SELECT name, district, Tot_P_P
FROM austmp
JOIN ced_district_maincode USING (district)
JOIN census USING (sa1_7digitcode_2016)
WHERE twitter is not null
LIMIT 2;
And now, instead of focusing on the MP, we need to aggregate on the party:
SELECT party, sum(Tot_P_P)
FROM austmp
JOIN ced_district_maincode USING (district)
JOIN census USING (sa1_7digitcode_2016)
WHERE twitter is not null
GROUP BY party;
Success!
party sum(Tot_P_P)
----------------- ------------
Australian Greens 47431
Australian Labor 4414595
Independent 210161
Katter's Australi 142331
Liberal Party of 3215790
The Nationals 1039694
Discussion
How long would it have taken to do what we just did using spreadsheets? Would that data be usable for any other question after the fact?
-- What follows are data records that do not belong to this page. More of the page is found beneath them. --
Simulation summary

β-Si3N4 in P63/m, C on N's site next to Ge on Si's site, charge 0, spin 1/2, on the N site with 3 Si at a mean 1.73 Å, about Cs symmetry, nucleus: Ge with 3 N at 1.82 Å and 1 C at 1.86 Å, part of the defect, 1.86 Å from the atom with the most spin | hybrid DFT (HSE06) (remark: the isotropic part lacks core polarization) | smallest-magnitude principal value of the ⁷³Ge hyperfine tensor: 20.3 MHz | ⁷³Ge hyperfine principal value A2 (ordered by magnitude): 21.7 MHz | ⁷³Ge principal hyperfine coupling constant (largest in magnitude): 23.1 MHz
zinc-blende SiGe, boron–vacancy complex (BSi–VSi), an ordered alloy, charge 0, spin 1/2, about Cs symmetry, nucleus: Ge with 4 Si at 2.40 to 2.41 Å, 4.0 Å from the atom with the most spin, mean of 2 alike | hybrid DFT (HSE06) (remark: the isotropic part lacks core polarization) | smallest-magnitude principal value of the ⁷³Ge hyperfine tensor: -7.55 MHz | ⁷³Ge hyperfine principal value A2 (ordered by magnitude): -7.91 MHz | ⁷³Ge principal hyperfine coupling constant (largest in magnitude): -14.2 MHz
diamond-cubic Ge in Fd-3m, vacancy of Ge, at the measured lattice, charge -1, spin 1/2, about Cs symmetry, nucleus: Ge with 4 Ge at 2.45 to 2.47 Å, 4.21 Å from the atom with the most spin | hybrid DFT (HSE06) (remark: probably depends on the cell's size; sensitive to the k-mesh; rough, as it's sensitive to the k-mesh; the isotropic part lacks core polarization) | smallest-magnitude principal value of the ⁷³Ge hyperfine tensor: -7.32 MHz | ⁷³Ge hyperfine principal value A2 (ordered by magnitude): -7.49 MHz | ⁷³Ge principal hyperfine coupling constant (largest in magnitude): -13.8 MHz
diamond cubic Si in Fd-3m, Ge on Si's site next to a vacancy of Si, charge -1, spin 3/2, about C3v symmetry, nucleus: Ge with 3 Si at 2.44 Å, part of the defect, 3.43 Å from the atom with the most spin | hybrid DFT (HSE06) (remark: the ground state is unsure; the isotropic part lacks core polarization) | smallest-magnitude principal value of the ⁷³Ge hyperfine tensor: -91.5 MHz | ⁷³Ge hyperfine principal value A2 (ordered by magnitude): -91.5 MHz | ⁷³Ge principal hyperfine coupling constant (largest in magnitude): -103 MHz
wurtzite GaN in P63mc, Ge on Ga's site next to a vacancy of Ga, charge +1, spin 3/2, about C1 symmetry, nucleus: Ge with 4 N at 1.81 to 1.90 Å, part of the defect, 5.13 Å from the atom with the most spin | hybrid DFT (HSE06) (remark: the ground state is unsure; the isotropic part lacks core polarization) | smallest-magnitude principal value of the ⁷³Ge hyperfine tensor: 0.80 MHz | ⁷³Ge hyperfine principal value A2 (ordered by magnitude): 0.83 MHz | ⁷³Ge principal hyperfine coupling constant (largest in magnitude): 0.85 MHz
rutile GeO2 in P42/mnm, germanium monovacancy (VGe), charge -2, spin 1, about Ci symmetry, nucleus: Ge with 6 O at 1.87 to 1.94 Å, 3.27 Å from the atom with the most spin, mean of 2 alike | hybrid DFT (HSE06) (remark: the isotropic part lacks core polarization) | smallest-magnitude principal value of the ⁷³Ge hyperfine tensor: 0.60 MHz | ⁷³Ge hyperfine principal value A2 (ordered by magnitude): 0.71 MHz | ⁷³Ge principal hyperfine coupling constant (largest in magnitude): 0.73 MHz
α-Al2O3 in R-3c, germanium–vacancy complex (GeAl–VO), charge -2, spin 1/2, about C1 symmetry, nucleus: Ge with 2 O at 2.13 to 2.41 Å and 2 Al at 2.34 to 2.36 Å, part of the defect and with the most spin | hybrid DFT (HSE06) (remark: the isotropic part lacks core polarization) | smallest-magnitude principal value of the ⁷³Ge hyperfine tensor: -392 MHz | ⁷³Ge hyperfine principal value A2 (ordered by magnitude): -395 MHz | ⁷³Ge principal hyperfine coupling constant (largest in magnitude): -476 MHz
4H-SiC, germanium–vacancy complex (GeSi–VC), 4H polytype, charge -1, spin 1/2, on the hexagonal site of C and the hexagonal site of Si, about C1 symmetry, nucleus: Ge with 3 C at 1.99 to 2.02 Å, part of the defect, 2.97 Å from the atom with the most spin | hybrid DFT (HSE06) (remark: the isotropic part lacks core polarization) | smallest-magnitude principal value of the ⁷³Ge hyperfine tensor: -62.8 MHz | ⁷³Ge hyperfine principal value A2 (ordered by magnitude): -63.2 MHz | ⁷³Ge principal hyperfine coupling constant (largest in magnitude): -75.4 MHz
wurtzite AlN in P63mc, germanium dopant on a nitrogen site (GeN), charge +1, spin 1, about Cs symmetry, nucleus: Ge with 4 Al at 2.28 to 2.42 Å, part of the defect and with the most spin | hybrid DFT (HSE06) (remark: the isotropic part lacks core polarization) | smallest-magnitude principal value of the ⁷³Ge hyperfine tensor: -6.61 MHz | ⁷³Ge hyperfine principal value A2 (ordered by magnitude): -7.93 MHz | ⁷³Ge principal hyperfine coupling constant (largest in magnitude): 41.9 MHz
anatase (TiO2), germanium dopant on a titanium site (GeTi), charge +1, spin 1/2, about Cs symmetry, nucleus: Ge with 6 O at 1.83 to 1.97 Å, part of the defect, 1.97 Å from the atom with the most spin | hybrid DFT (HSE06) (remark: the isotropic part lacks core polarization) | smallest-magnitude principal value of the ⁷³Ge hyperfine tensor: 6.46 MHz | ⁷³Ge hyperfine principal value A2 (ordered by magnitude): 6.92 MHz | ⁷³Ge principal hyperfine coupling constant (largest in magnitude): 7.40 MHz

Group exercise: What other questions can we ask this data?
As this is live research data, what other questions can we ask it? Let us, as a class, write some queries on the etherpad to explore this novel dataset.
Resources
Key Points
A
VIEW
can be used to create saved queries which can be used like tables.We can quickly load multiple CSVs into the same database.
csvs can be linked if we can find the right key.